Monday, March 21, 2016


There has been a long-standing campaign in the media and among some political groups against gun ownership. One of the elements encouraging them is the demographics: They have long believed that rural whites were responsible for gun ownership and its political strength and that group was declining. According to one study (Smith), the percentage of homes with a gun has fallen fairly continuously since the 1970s — from approximately 50 percent to 32 percent earlier this year.
But some statistics are beginning to emerge that cast some doubt on the thesis.
A new Gallup poll shows that non-gun owners have a favorable opinion of the NRA (by 7 percentage points). Moderates are even 17 percentage points more likely to have a favorable opinion. Overall, the NRA has a significantly more favorable image than either President Obama or Hillary Clinton.
And ownership is hard to measure. Other surveys by Gallup and ABC News/Washington Post show that gun ownership rates have been flat since the 1970s. The number is uncertain for various reasons, including people's willingness to tell the truth to pollsters about whether they own guns. The “hard” data is that concealed handgun permits and gun sales have soared. Concealed handgun permits tripled from 2007 to 2015. The National Instant Criminal Background Check System shows that the number of gun purchases doubled from 2006 to 2014.

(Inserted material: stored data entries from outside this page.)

Computed values

Compound; Symmetry; Case; Method; Remark; Result
solid Mg(C8H21N2Si)2 (C8H21N2Si has SMILES CN(C)CCC[N-][Si](C)(C)C); -; molecular crystal, space group P-1, 4 formula units per primitive cell; rev-vdW-DF2; -; "mean distance between bonded magnesium and nitrogen atoms 2.097 angstrom; shortest intermolecular H···H distance 2.15 angstrom; shortest intermolecular C···H distance 2.78 angstrom; shortest intermolecular C···C distance 3.45 angstrom"
vacuum-separated Hf0.5Zr0.5O2 (100) slab containing 6 cation layers and constructed from the monoclinic structure (space group P21/c); -; Hf and Zr in alternate planes, with 2 NH3 taken up on each face per 27 Å² cell; r²SCAN+rVV10; "not checked against measurements; sensitive to the arrangement of H; the k-mesh can miss a band edge"; E_vac − E_VBM averaged over both surfaces 4.51 eV
organosilica glass (SiCOH) with equimolar CH3 and Si (model composition Si22C22O33H66); -; reaction Si-O + NH3 → Si-NH2 + H-O of one molecule with one Si-O bond, at one 1.63 Å bond picked for a low transition state, with the attacked Si bonded to 3 O and 1 C, and the leaving O to 2 Si at an angle of 140° to the bond; r²SCAN on r²SCAN+rVV10 geometries; "the same calculation in r2SCAN+rVV10 missed its lab check on reaction energies; the glass is a bond-switching model"; ΔE_rxn (vs. free molecule + empty glass, negative = favourable) 0.50 eV
gas-phase reaction Y(OMe)3 + NH3 → Y(NH2)(OMe)2 + MeOH; -; -; transition-state theory on ωB97M(2)//ωB97M-V; "not checked against measurements; the saddle lies below the separated products; the reactants first form a complex; the barrier from the reactants' complex may be much higher"; "lg(k′/s⁻¹) at 200 °C and 100 Pa coreactant partial pressure, pseudo-first-order -2.0; lg(k′/s⁻¹) at 300 °C and 100 Pa coreactant partial pressure, pseudo-first-order -0.4; lg(k′/s⁻¹) at 400 °C and 100 Pa coreactant partial pressure, pseudo-first-order 0.7"
BMe3 adsorbed on Si(100)-(2×1), with one OH and one H on each dimer, and every OH on the same side of the row; -; coverage 0.85 per nm², intact; ωB97M-V//r²SCAN+rVV10; not checked against measurements; electronic adsorption energy ΔE_ads, exothermic negative -0.59 eV
rhombohedral IGZO (ZnInGaO4); R3m; point defect Sn(In), ordered model, charge +1, no free-carrier scattering, 1e20 defects/cm³; PBEsol (partly with r²SCAN force constants) + T-matrix and Boltzmann transport; "the same calculation in r2SCAN missed its lab check on dopants that give free carriers; the real, disordered material conducts heat much less well"; "mean phonon-defect scattering rate at 0.5 THz (mass perturbation only) 1.9e-05 ns⁻¹; mean phonon-defect scattering rate at 1 THz (mass perturbation only) 0.00031 ns⁻¹; mean phonon-defect scattering rate at 1.5 THz (mass perturbation only) 0.0019 ns⁻¹; mean phonon-defect scattering rate at 2 THz (mass perturbation only) 0.0068 ns⁻¹; mean phonon-defect scattering rate at 3 THz (mass perturbation only) 0.23 ns⁻¹; mean phonon-defect scattering rate at 4 THz (mass perturbation only) 0.15 ns⁻¹"
a-InGaZnO (In:Ga:Zn = 1:1:2); -; O atom (bonded to 3 In and 1 Zn at 1.98 to 2.30 Å), defect-free, quenched sample 4; r²SCAN with semicore states; "such values missed their lab check; a learned potential made the glass"; oxygen-17 quadrupolar coupling C_Q 3.35 MHz
displacement of 2 H2O from [Cd(H2O)7]²⁺(aq) by C3H4N2(aq) to form [Cd(C3H4N2)(H2O)5]²⁺(aq); -; ligand, in any protonation state: pyrazole; DLPNO-CCSD(T)/CBS//B3LYP-D4 plus ωB97M-V/SMD solvation with no outer waters; "the same calculation in ωB97M-V/SMD missed its lab check; the method's mean absolute error on like measurements is 9.5 log units"; binding constant expressed as log10 K at 25 °C 3.2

And, according to Gallup, 78 percent of voters supported stricter gun control in 1990. By last fall, that number had fallen to 47 percent. 

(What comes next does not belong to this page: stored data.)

Simulation summary

Calculations on SnRhCu₂ (P4/mmm) with DFT (r2SCAN) yield a bulk elastic modulus of 164 GPa.
With DFT (r2SCAN), we obtain for Li₂VO₆P (Pna2₁) a bulk elastic modulus of 69 GPa.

Compound, Space group, System, Theory, Remark, Result
Hf2Si2PI, #99, "neutral silicon vacancy defect, 24-atom cell, μ_i = μ_i(pure element)", PET-OMat-S (machine-learned potential), -, formation energy 2.1 eV
Mg2AsBr, #160, -, LDA, doubtful: it includes the strain energy of another functional's geometry, formation energy per atom -0.8 eV/atom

* Ga-doped antipolar orthorhombic Pbca Hf0.5Zr0.5O2 with 6.25% Ga on the cation sites and 1.56% charge-compensating O vacancies on the O sites, clamped to the polar phase's (111) plane at +2% biaxial strain, in its own lowest orientation, one quasi-random Hf15Zr15Ga2O63 cell: HSE06 on r2SCAN+rVV10 geometries (remark: not checked against measurements) energy relative to the polar Pca21 film 11.8 meV per formula unit
* polar orthorhombic (Pca21) ZrO2 with Ca on 3.12% of the cation sites and compensating vacancies on 1.56% of the O sites, clamped to the polar phase's (111) plane at -2% biaxial strain, in its own lowest orientation, one quasi-random Zr31CaO63 cell: DFT (PBEsol) (remark: not checked against measurements) energy relative to the polar Pca21 film 0.0 meV per formula unit
* O-deficient, Sr-doped monoclinic HfO2 (P21/c), 3.12% of cation sites holding Sr and 1.56% of O sites empty for charge neutrality, clamped to the polar phase's (111) plane at 0% biaxial strain, in its own lowest orientation, one quasi-random Hf31SrO63 cell: HSE06 on r2SCAN+rVV10 geometries (remark: not checked against measurements; the monoclinic phase is strongly distorted) energy relative to the polar Pca21 film 15.6 meV per formula unit
* Y-doped antipolar orthorhombic Pbca Hf0.5Zr0.5O2 with 6.25% Y on the cation sites and 1.56% charge-compensating O vacancies on the O sites, clamped to the polar phase's (111) plane at -3% biaxial strain, in its own lowest orientation, one quasi-random Hf15Zr15Y2O63 cell: DFT-LDA (remark: not checked against measurements) energy relative to the polar Pca21 film -11.1 meV per formula unit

Look at Pew polls and you'll see that support for stricter gun control has fallen dramatically since the late 1990s. CNN's polls show a similar pattern since 1993. Last December, the Pew Research Center survey found that 57 percent of Americans believe gun ownership “protects people from becoming victims of crime.” That was up from 48 percent two years earlier. Support for gun ownership especially grew among blacks, rising by 25 percent in just two years.
More, between 2007 and 2014, the percentage of concealed handgun permits held by blacks and other minorities increased more than twice as fast as it did for whites. The growth rate was almost twice as fast for women as for men.
In 2013, gun owners' groups — including the NRA — spent less than one-seventh as much on television advertisements as did the advocates of gun control. Something is not working.